The shop was continuing to sell the previously legal drug, at two capsules for $35, after BZP had been made illegal as a class C controlled drug in 2008.
Crown prosecutor Deirdre Elsmore said the operation was a commercial enterprise with a significant turnover.
Police said at the time that thousands of capsules were seized in their raids in December 2010, when eight people were arrested.
Five of them were scheduled for sentence in the Christchurch District Court today, but only three sentencings were able to go ahead. Two others had to be further remanded for pre-sentence reports to be prepared.
Richardson's defence counsel, David Bunce, said his client accepted that he was the leading offender in the drugs operation.
He had admitted charges of conspiring with three other people to deal in BZP, as well as selling it, possession of it for sale and possession of cannabis.
Judge Raoul Neave said Richardson said in a letter to the court that he had acquired the drugs legally before BZP was reclassified.
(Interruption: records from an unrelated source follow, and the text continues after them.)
reaction MoO2(CH3C(O)CC(CH3)O)(acac)* → MoO2(acac)* + CH3C(O)CC(CH3)O* on Mo(110), acac: acetylacetonate by rev-vdW-DF2 (remark: the barrier may be too low, as DFT didn't follow the whole path; the barrier may be far too high, as the path may not begin at the reactant's lowest pose) => dTS(Mo-O), breaking bond 3.18 angstrom, transition-state imaginary-mode wavenumber with immobile slab atoms, sign dropped 42 cm^-1, q_ads(TS), net Bader charge -4.11 e, ZPE correction to the forward barrier -0.02 eV
wurtzite GaN with B on 4.17% of the cation sites, (0001) film at 0% biaxial strain, one quasi-random Ga46B2N48 cell, lowest unconstrained path found for polarization reversal in 48 formula units by r²SCAN (remark: not checked against measurements) => activation barrier for ferroelectric switching 109.5 meV per formula unit
Ru(CH2CHCHCH2)(PhEt) adsorbed on Ru(0001) precovered with 7.5 NH per nm², 1.59 nm² cell, PhEt: ethylbenzene by optB88-vdW//rev-vdW-DF2 (remark: the same calculation in rev-vdW-DF2 missed its lab check on clean surfaces) => chemisorption or physisorption energy (negative if bound) -1.04 eV, weakening of adsorption relative to the clean surface (positive if weaker) 2.22 eV
amorphous phase of In-Ga-Zn-O with 3:1:2 cation stoichiometry, O atom (bonded to 2 In and 1 Ga at 1.90 to 2.22 Å), quenched, defect-free, sample ID 5 by r²SCAN (remark: such values missed their lab check; a learned potential made the glass; the sign means little, as η is near 1) => ¹⁷O QCC (C_Q) -3.31 MHz, electric field gradient asymmetry parameter 0.92
WS2 (tungsten disulphide), primary knock-on sulfur atom, 2H polytype, bonded to 3 W, 150-atom cell at 0 K, at r2SCAN+rVV10's lattice, kicked about 3° off the line of one of its bonds, away from that neighbour, 98° from pointing at a bonded neighbour, 133° from the c axis, on a line that passes 0.3 Å from the S atom 4.8 Å ahead, one trajectory after a recoil of 9.95 eV by PBEsol on r2SCAN geometries (remark: not checked against measurements) => maximum potential energy along the trajectory relative to the perfect crystal 8.48 eV
gaseous Si(OH)3(OEt), name: ethoxytrihydroxysilane by binary-encounter-Bethe (BEB) theory on Hartree-Fock orbitals with an ωB97M-V threshold (remark: not checked against measurements) => total ionisation cross section σ_ion for 100 eV electrons 13.9 Å², total ionisation cross section σ_ion for 200 eV electrons 11.7 Å², total ionisation cross section σ_ion for 500 eV electrons 7.21 Å², total ionisation cross section σ_ion for 1000 eV electrons 4.45 Å²
5-layer stack of MoS2 in AbA CaC BcB CaC AbA stacking, registry given bottom first, anions in caps by rev-vdW-DF2 (remark: not checked against measurements) => interlayer distance between the facing atomic planes of layers 1 and 2 from the bottom 3.019 angstrom, interlayer distance between the facing atomic planes of layers 2 and 3 from the bottom 3.018 angstrom, interlayer distance between the facing atomic planes of layers 3 and 4 from the bottom 3.018 angstrom, interlayer distance between the facing atomic planes of layers 4 and 5 from the bottom 3.019 angstrom
chlorinated monoclinic HfO2(-111), with 2.3 terminal Cl and 6.9 bridging Cl per nm², recoil ejection of Cl from the surface, Cl knocked outward at 0° to the surface normal, no atom higher, 1 Cl-Hf bond to the substrate, 1.31 nm² supercell at 0 K by r2SCAN molecular dynamics (remark: not checked against measurements; the fragment may still share charge with the slab where its flight was stopped) => estimated residual outward kinetic energy of Cl after escape, for a recoil energy of 5.187 eV 0.01 eV
CH3C adspecies on the Al termination of CuAl2(001) (theta phase) by rev-vdW-DF2 (remark: this method missed its lab check) => formation energy w.r.t. CH4(g) + H2(g) 1.51 eV
otherwise clean Si(001)-(2×1) with a Ge top layer, reaction SiCl2* → SiCl* + Cl* (decomposition of an adsorbed fragment; the group's Cl moves to a surface Ge atom that is two bonds from its site) bridging the two atoms of one dimer (Ge and Ge), 2.36 nm² surface cell by transition-state theory on RPBE//r2SCAN+rVV10 (remark: r2SCAN+rVV10 missed its lab check on barriers) => common logarithm of the reaction rate constant over the barrier (s⁻¹) at T = 400 °C 6.8, common logarithm of the reaction rate constant over the barrier (s⁻¹) at T = 600 °C 8.1, common logarithm of the reaction rate constant over the barrier (s⁻¹) at T = 800 °C 8.9, common logarithm of the reaction rate constant over the barrier (s⁻¹) at T = 1000 °C 9.5
β-Ga2O3 (C2/m), interstitial Cl, in the lowest form on its migration path by HSE (remark: a rival form or path lies close; not checked against measurements) => trace of the relaxation volume tensor for q = +1, EF at the VBM 19.8 Å^3, relaxation volume in charge state +1 with the Fermi level at the conduction band minimum 27.3 Å^3
polar orthorhombic (Pca21) ZrO2 with Ga on 6.25% of the cation sites and Nb on 6.25% of the cation sites, stress-free, one quasi-random Zr28Ga2Nb2O64 cell by r2SCAN+rVV10 => average Bader charge per Ga atom 2.02 e, average Bader charge per Zr atom 2.69 e, average Bader charge per Nb atom 2.88 e, average Bader charge per O atom -1.33 e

DFT-PBEsol gives a F-on-O substitution (5-fold site) in trigonal CrLiRbO₄ (No. 159) (1-in-24 replacement) (remark: doubtful: the cell's symmetry or starting geometry may have kept it from a lower structure) a calculated electronic gap between occupied and empty levels of 0.000 eV.
hybrid DFT (HSE06) gives Cl substituting for O in Li6UO6 (R-3m) (1 in 24) a calculated electronic gap between occupied and empty levels of 1.927 eV, a total spin magnetic moment of the cell of 1 μB and a largest local spin magnetic moment μ_spin of 1.079 μB.
DFT (r2SCAN) predicts that a Sb-on-Hg substitution in trigonal HgCd₅SeTe₅ (No. 156) (1-in-4 replacement) (remark: doubtful: the moment doesn't fit the electron count, so bands are partly filled on this k-mesh) has a calculated electronic gap between occupied and empty levels of 0.000 eV.
HISS predicts that a Rh-on-Ge substitution in LiNbO3-type ZnGeO₃ (No. 161) (1-in-8 replacement) has a calculated electronic gap between occupied and empty levels of 2.698 eV, a total spin magnetic moment of the cell of 1 μB and a largest local spin magnetic moment μ_spin of 0.678 μB.
hybrid DFT (HSE06) gives Ru substituting for Hg in stannite Cu2HgSiTe4 (I-42m) (1 in 4) (remark: doubtful: the k-mesh, or the interpolation on it, may be too coarse) a calculated electronic gap between occupied and empty levels of 0.000 eV.
WC gives tetragonal SnGe₉Si₂ (No. 115) a calculated electronic gap between occupied and empty levels of 0.000 eV.
hybrid DFT (HSE06) gives a S-on-P substitution (site 1 of 4) in orthorhombic Al₈P₅Sb₃ (No. 38) (1-in-20 replacement) a calculated electronic gap between occupied and empty levels of 0.000 eV.
BEEF-vdW gives ScAsSe (Pnma) a calculated electronic gap between occupied and empty levels of 0.148 eV.
AM05 predicts that Y substituting for Ba in BaSrSi (Pnma) (1 in 8) has a calculated electronic gap between occupied and empty levels of 0.000 eV.
HSE06+D3(BJ) predicts that a neutral vacancy on the Se sublattice (site 3 of 3) in monoclinic Hf₂Se₃Te (No. 10) (supercell size: 24 atoms) (remark: doubtful: the moment doesn't fit the electron count, so bands are partly filled on this k-mesh) has a calculated electronic gap between occupied and empty levels of 0.000 eV, a total spin magnetic moment of the cell of 1.25 μB and a largest local spin magnetic moment μ_spin of 0.146 μB.
hybrid DFT (HSE06) predicts that trigonal Mo₃TiSe₄Te₄ (No. 156) has a calculated electronic gap between occupied and empty levels of 0.027 eV.
DFT (LDA) predicts that a Zn-on-Ga substitution (site 1 of 7) in rhombohedral AlGa₇P₈ (No. 160) (1-in-21 replacement) has a calculated electronic gap between occupied and empty levels of 0.000 eV.
HSE12 predicts that antiperovskite InTi₃N has a calculated electronic gap between occupied and empty levels of 0.000 eV.
mBEEF predicts that In6P2As3Sb (P-4m2) has a calculated electronic gap between occupied and empty levels of 0.057 eV.
DFT (LDA) predicts that a Cr-on-Pt substitution (site 2 of 2) in monoclinic Pt₂SnHfSe₈ (No. 10) (1-in-4 replacement) (remark: doubtful: the moment doesn't fit the electron count, so bands are partly filled on this k-mesh) has a calculated electronic gap between occupied and empty levels of 0.000 eV.
DD-r2SCANH gives a H-on-O substitution (site 2 of 3) in monoclinic SnSrO₃ (No. 11) (1-in-18 replacement) a calculated electronic gap between occupied and empty levels of 2.759 eV, a total spin magnetic moment of the cell of 1 μB and a largest local spin magnetic moment μ_spin of 0.213 μB.
DFT (r2SCAN) predicts that a neutral vacancy on the Si sublattice in orthorhombic SnMg₂SiN₄ (No. 17) (supercell size: 32 atoms) has a calculated electronic gap between occupied and empty levels of 0.321 eV.
PBEsol0 predicts that a neutral Li interstitial in M-carbon (C) (C2/m) (32-atom cell) has a calculated electronic gap between occupied and empty levels of 1.893 eV, a total spin magnetic moment of the cell of 1 μB and a largest local spin magnetic moment μ_spin of 0.255 μB.
hybrid DFT (HSE06) gives a Sc-on-Y substitution (site 2 of 4) in orthorhombic NiPdY₆ (No. 26) (1-in-24 replacement) a calculated electronic gap between occupied and empty levels of 0.000 eV.
DFT (r2SCAN) predicts that a neutral vacancy on the Al sublattice in Ruddlesden-Popper Al₂Gd₂SrO₇ (supercell size: 48 atoms) has a calculated electronic gap between occupied and empty levels of 0.000 eV.
TM gives Ga substituting for Ge in SnGe2As4 (P-42m) (1 in 8) a calculated electronic gap between occupied and empty levels of 0.000 eV.
hybrid DFT (HSE06) predicts that Bi substituting for Hg in HgTe (P3221) (1 in 12) has a calculated electronic gap between occupied and empty levels of 0.000 eV.
DD-RSH-CAM predicts that a Br-on-O substitution in spinel Mg₂GeO₄ (1-in-32 replacement) has a calculated electronic gap between occupied and empty levels of 3.008 eV, a total spin magnetic moment of the cell of 1 μB and a largest local spin magnetic moment μ_spin of 0.300 μB.
GFN1-xTB (tight binding) predicts that a neutral interstitial H atom in rhombohedral SnGe₁₃ (No. 160) (supercell size: 42 atoms) has a calculated electronic gap between occupied and empty levels of 0.000 eV.
hybrid DFT (HSE06) gives a neutral vacancy on the H sublattice (site 4 of 4) in a sheet of CuC₃NH₄I (supercell size: 40 atoms) a calculated electronic gap between occupied and empty levels of 1.305 eV, a total spin magnetic moment of the cell of 1 μB and a largest local spin magnetic moment μ_spin of 0.128 μB.
hybrid DFT (HSE06) predicts that a neutral B interstitial in tetragonal Mg₃BN₃ (No. 123) (supercell size: 56 atoms) has a calculated electronic gap between occupied and empty levels of 1.004 eV, a total spin magnetic moment of the cell of 1 μB and a largest local spin magnetic moment μ_spin of 0.071 μB.
hybrid DFT (HSE06) gives a Mg-on-Si substitution (site 4 of 11) in monoclinic Ge₃Si₁₁ (No. 8) (doped with 9.09% magnesium) a calculated electronic gap between occupied and empty levels of 0.000 eV.
DFT-PBEsol gives monoclinic AlGa₄InSb₆ (No. 3) a calculated electronic gap between occupied and empty levels of 0.082 eV.
hybrid DFT (HSE06) gives a neutral vacancy on the O sublattice (site 4 of 4) in triclinic Na₂SVO₄F₃ (No. 2) (supercell size: 44 atoms) a calculated electronic gap between occupied and empty levels of 3.194 eV, a total spin magnetic moment of the cell of 8 μB and a largest local spin magnetic moment μ_spin of 1.644 μB.
DFT-PBEsol gives As substituting for Te in ZnGaAlSe3Te (P1) (1 in 5) a calculated electronic gap between occupied and empty levels of 0.068 eV.
r2SCANh gives cubic TlNaFr₂Cl₆ (No. 225) a calculated electronic gap between occupied and empty levels of 3.075 eV.
hybrid DFT (HSE06) gives a neutral O vacancy (next to 5 Li and 1 Np) in Li4NpO5 (I4/m) (30-atom cell) a calculated electronic gap between occupied and empty levels of 0.330 eV, a total spin magnetic moment of the cell of 5 μB and a largest local spin magnetic moment μ_spin of 1.659 μB.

## AlFe2Si [Fm-3m], (110) surface, 5.9 Å film
DFT (PBE) results
remark: doubtful
density of states within about 0.2 eV of the Fermi level: 1.394 states/eV per atom

## ScS, film, in (110) orientation,, thickness ~9 Å, In replacing the outermost Sc atoms
DFT (PBEsol) results
density of states within about 0.2 eV of the Fermi level: 0.339 states/eV per atom

## Co [Fm-3m]
DFT-LDA results
density of states within about 0.2 eV of the Fermi level: 1.228 states/eV per atom
mean Fermi velocity: 3.532 10⁵ m/s
spin polarisation near the Fermi level: -63.73 %
largest spin moment on one atom: 1.569 μB
measured: Co (cubic close-packed (fcc), nanocrystalline, Fm-3m): ordered moment = 1.8 μB (film, 21.6 nm, for Co, 300 K, SQUID magnetometry)

## MnP-type PtGe [Pnma], (010) surface, 9.2 Å film
DFT (PBE) results
density of states within about 0.2 eV of the Fermi level: 0.451 states/eV per atom

## SrPd2Ge2(100) surface [I4/mmm], 4.4 Å thin film
r2SCAN meta-GGA results
density of states within about 0.2 eV of the Fermi level: 0.668 states/eV per atom

## TaTe2 [P6_3/mmc], atomically thin sheet, 2-layer
PBE+D3(BJ) results
density of states within about 0.2 eV of the Fermi level: 0.716 states/eV per atom

## MnCoPtNi, film, in (110) orientation,, around 8 Å in thickness, indices relative to the ordered structure's axes, outermost Mn exchanged for Cu
AM05 results
density of states within about 0.2 eV of the Fermi level: 1.151 states/eV per atom
spin polarisation near the Fermi level: -51.48 %
largest spin moment on one atom: 3.131 μB

## Hf2VRh [P4/mmm]
DFT (PBE) results
density of states within about 0.2 eV of the Fermi level: 1.040 states/eV per atom
mean Fermi velocity: 3.231 10⁵ m/s

## TiNbRu2 [Fm-3m]
DFT (PBEsol) results
remark: doubtful
density of states within about 0.2 eV of the Fermi level: 0.838 states/eV per atom

## alpha-NiS
DFT (PBEsol) results
density of states within about 0.2 eV of the Fermi level: 0.621 states/eV per atom
mean Fermi velocity: 3.549 10⁵ m/s

## HfNbC2(010) surface [Pmmn], 4.6 Å thin film
WC results
density of states within about 0.2 eV of the Fermi level: 0.410 states/eV per atom

## Mg2CeLa [Fm-3m]
WC results
density of states within about 0.2 eV of the Fermi level: 2.431 states/eV per atom
mean Fermi velocity: 1.212 10⁵ m/s
spin polarisation near the Fermi level: 55.81 %
largest spin moment on one atom: 0.821 μB

## fcc Ti
DFT (PBE) results
density of states within about 0.2 eV of the Fermi level: 1.718 states/eV per atom
mean Fermi velocity: 3.392 10⁵ m/s

## rutile VO2 [P42/mnm], (100) surface, 6.8 Å film
DFT (PBE) results
density of states within about 0.2 eV of the Fermi level: 0.387 states/eV per atom
spin polarisation near the Fermi level: 97.00 %
largest spin moment on one atom: 1.438 μB

## PdGe, film, in (001) orientation,, thickness ~10 Å, Si replacing the outermost Ge atoms
DFT (PBE) results
remark: doubtful
density of states within about 0.2 eV of the Fermi level: 0.559 states/eV per atom

## Mn3Zn2Al [P4/mmm], (110) surface, 5.8 Å film
DFT (PBE) results
density of states within about 0.2 eV of the Fermi level: 0.744 states/eV per atom
spin polarisation near the Fermi level: -30.69 %
largest spin moment on one atom: 3.509 μB

## Pt2Bi3Sb(0001) surface [R-3], 4.0 Å thin film
r2SCAN meta-GGA results
remark: doubtful
density of states within about 0.2 eV of the Fermi level: 0.322 states/eV per atom

## TiNiSi2 [Pmn21]
vdW-DF-cx results
density of states within about 0.2 eV of the Fermi level: 0.353 states/eV per atom

## Nb2W3(010) surface [Fmmm], 6.8 Å thin film
DFT (PBE) results
density of states within about 0.2 eV of the Fermi level: 1.055 states/eV per atom

## VMoH [Cm]
DFT (PBEsol) results
density of states within about 0.2 eV of the Fermi level: 0.405 states/eV per atom
mean Fermi velocity: 5.282 10⁵ m/s

## bcc Fe(111) surface, 9.8 Å thin film
DFT (PBEsol) results
density of states within about 0.2 eV of the Fermi level: 1.161 states/eV per atom
spin polarisation near the Fermi level: 3.69 %
largest spin moment on one atom: 2.855 μB

## C40 NbSi2 [P6422], (0001) surface, 6.6 Å film
DFT (PBEsol) results
density of states within about 0.2 eV of the Fermi level: 0.887 states/eV per atom

## CuZnS2 [P3m1], (11-20) surface, 5.6 Å film
DFT (PBE) results
density of states within about 0.2 eV of the Fermi level: 0.527 states/eV per atom

## Mn2NiSi [I-4m2]
DFT (PBEsol) results
remark: doubtful
density of states within about 0.2 eV of the Fermi level: 0.778 states/eV per atom
mean Fermi velocity: 1.799 10⁵ m/s
spin polarisation near the Fermi level: 3.61 %
largest spin moment on one atom: 1.810 μB

## NiPt(100) surface [C2/m], 8.7 Å thin film
DFT (PBEsol) results
density of states within about 0.2 eV of the Fermi level: 1.702 states/eV per atom
spin polarisation near the Fermi level: -66.31 %
largest spin moment on one atom: 0.835 μB

## ZrNb2CN2(001) surface [I4/mmm], 6.7 Å thin film
DFT (PBE) results
density of states within about 0.2 eV of the Fermi level: 0.304 states/eV per atom

## ordered MoAs0.5P0.5 [Pmn2_1]
WC results
density of states within about 0.2 eV of the Fermi level: 0.535 states/eV per atom

## C38-type MnAlGe(100) surface, 7.7 Å thin film
DFT (PBEsol) results
density of states within about 0.2 eV of the Fermi level: 0.670 states/eV per atom
spin polarisation near the Fermi level: -14.38 %
largest spin moment on one atom: 2.510 μB

## YTe(11-20) surface [P6_3/mmc], 10.6 Å thin film
DFT (PBE) results
density of states within about 0.2 eV of the Fermi level: 0.791 states/eV per atom

## Ta2CS, film, in (11-20) orientation,, with a thickness of about 8 Å, orientation given in the ordered crystal's own axes
DFT (PBEsol) results
density of states within about 0.2 eV of the Fermi level: 0.486 states/eV per atom

## CuSnO2 [P4mm], sheet, 2 layers
PBE+D3(BJ) results
remark: doubtful
density of states within about 0.2 eV of the Fermi level: 0.310 states/eV per atom

## alpha-SnO
r2SCAN+rVV10 results
density of states within about 0.2 eV of the Fermi level: 0.037 states/eV per atom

MACE-MPA-0 (machine-learned potential) predicts that NdLa [R-3m] has a formation enthalpy of 0.00 eV atom⁻¹.

PET-OMAD-S (machine-learned potential) predicts that Ga5PSb4 [R3m] has a formation enthalpy of -0.14 eV atom⁻¹.

PET-OMat-S (machine-learned potential) gives Ru7Co [Im-3m, #229] a formation enthalpy of 0.58 eV atom⁻¹.

LAK predicts that BaSnZr2O6 [P4/mmm, #123] (remark: doubtful: it includes the strain energy of another functional's geometry) has a formation enthalpy of -3.09 eV atom⁻¹.

Experimentally, CuGa2O4 (Fd-3m) has a formation enthalpy of -1228 kJ/mol (298 K). DFT (PBEsol) gives copper(II) gallate (CuGa2O4) [Fd-3m, #227] (remark: not the ground state; doubtful: it includes the strain energy of another functional's geometry) a formation enthalpy of -1.51 eV atom⁻¹.

As measured, ZrO2 (α, monoclinic, P21/c) has a formation enthalpy of -263.04 kcal/mol (single crystal, 298.15 K). DFT (PBE) gives anatase-type zirconia (remark: doubtful: it includes the strain energy of another functional's geometry) a formation enthalpy of -3.41 eV atom⁻¹.

PET-OMat-S (machine-learned potential) gives Ta3MoC4 [Pm-3m] a formation enthalpy of -0.44 eV atom⁻¹.

r2SCAN meta-GGA predicts that Mg5S4Se [R3m] (remark: doubtful: it includes the strain energy of another functional's geometry) has a formation enthalpy of -1.61 eV atom⁻¹.

DFT (PBE) predicts that CaNi6As4 [P-6m2, #187] has a formation enthalpy of -0.42 eV atom⁻¹.

DFT (PBE) gives Ta3Mn8Hg [Cm, #8] a formation enthalpy of -0.06 eV atom⁻¹.

PBE+U predicts that Cu2CoZr2F14 [C2/m, #12] has a formation enthalpy of -3.10 eV atom⁻¹.

PET-OMat-S (machine-learned potential) predicts that W6PtAl [Pm-3] has a formation enthalpy of -0.04 eV atom⁻¹.

PBE+U predicts that K3CoNiO4 [Cmcm, #63] has a formation enthalpy of -1.44 eV atom⁻¹.

DFT-LDA predicts that TiPtAl2 [Pmc21] (remark: doubtful: it includes the strain energy of another functional's geometry) has a formation enthalpy of -0.63 eV atom⁻¹.

In experiments on TiSi2 (Fddd), the formation enthalpy is -42.9 kcal/mol (298 K). DFT-LDA gives titanium disilicide (TiSi2) [Immm, #71] (remark: doubtful: it includes the strain energy of another functional's geometry) a formation enthalpy of -0.49 eV atom⁻¹.

revPBE predicts that Ag3Au3Sn2 [R3m, #160] (remark: doubtful: it includes the strain energy of another functional's geometry) has a formation enthalpy of 0.04 eV atom⁻¹.

DFT (PBE) gives InB2N2As [Cm, #8] a formation enthalpy of -0.12 eV atom⁻¹.

DFT (PBE) predicts that Zr2V2GeSi [P4mm, #99] has a formation enthalpy of -0.72 eV atom⁻¹.

In the lab, CrO2 (P42/mnm) shows a formation enthalpy of -598 kJ/mol, or -2.066 eV/atom (298 K). DFT (PBEsol) gives fluorite-type chromium dioxide [Fm-3m, #225] a formation enthalpy of -1.73 eV atom⁻¹.

PET-MAD-S 1.6 (machine-learned potential) predicts that Ge3Si [P-6m2, #187] has a formation enthalpy of 0.02 eV atom⁻¹.

PET-MAD-S 1.6 (machine-learned potential) gives HfSiC2 [P63mc, #186] a formation enthalpy of -0.20 eV atom⁻¹.

DFT (PBEsol) predicts that MgCo4O5 [I-4m2, #119] has a formation enthalpy of -1.07 eV atom⁻¹.

PBE+U predicts that MgCoIr3O8 [P63mc] has a formation enthalpy of -1.45 eV atom⁻¹.

DFT (PBE) gives CoCu [Pm-3m, #221] a formation enthalpy of 0.28 eV atom⁻¹.

DFT (PBE) gives Sc3Ga2N5 [Immm, #71] (remark: doubtful: it includes the strain energy of another functional's geometry) a formation enthalpy of -1.11 eV atom⁻¹.

DFT (PBEsol) predicts that Ga2NP [P-6m2, #187] (remark: doubtful: it includes the strain energy of another functional's geometry) has a formation enthalpy of 0.36 eV atom⁻¹.

DFT (PBEsol) predicts that TiVSi2 [R-3m] has a formation enthalpy of -0.27 eV atom⁻¹.

DFT (PBEsol) gives La2Li3Ag [R-3m, #166] a formation enthalpy of 0.00 eV atom⁻¹.

SevenNet-l3i5 (machine-learned potential) gives AlGaP2 [P-4m2] a formation enthalpy of -0.54 eV atom⁻¹.

DFT (PBEsol) predicts that NaLiH2 [P4/mmm] has a formation enthalpy of -0.27 eV atom⁻¹.

MACE-MPA-0 (machine-learned potential) predicts that Sn2Si3Ge5 [I-4m2, #119] has a formation enthalpy of 0.07 eV atom⁻¹.

DFT (PBEsol) gives SnWO5 [C2, #5] a formation enthalpy of -1.89 eV atom⁻¹.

He was remorseful about getting other people involved, including his partner and staff at the shops, which operated from Ferry Rd and Colombo St.
The judge said there had been potential for sales "well into six figures" for the drugs involved in the operation.
He increased Richardson's sentence for previous drug offending that had brought prison sentences, but reduced it for positive features outlined in the pre-sentence report and for his guilty pleas.
Richardson expressed concern that it appeared prison policy was banning his partner from contacting him in prison before her own sentencing. "It is less than ideal if prison policy should stand in the way of families maintaining contact."
Amanda Elizabeth Walla, 29, was sentenced to nine months of home detention at an Aranui house and she was ordered to take treatment, counselling and vocational courses as directed.
She had admitted her part in supplying methamphetamine to an undercover policeman.
Judge Neave said it was a dangerous drug, but Walla had a limited history of previous offending.
A shop assistant at Kronik had asked Walla to help supply the drug to the man who turned out to be an officer.
She went with the man and the shop assistant to a nearby address, where $200 worth of the drug was supplied to him.
Natalie Jan Sully, 27, had admitted supply BZP when she was a shop assistant at Kronik.
Judge Neave said she had become involved through her naivety and her work in the shop. She had sold the drug to an undercover officer who went to the shop and asked for "specials".
She later told the police she thought it was old stock and she was only doing what she was told.
Judge Neave imposed a term of three months' home detention at an address in Wainoni, with an order that she is not to get employment or training without her probation officer's permission.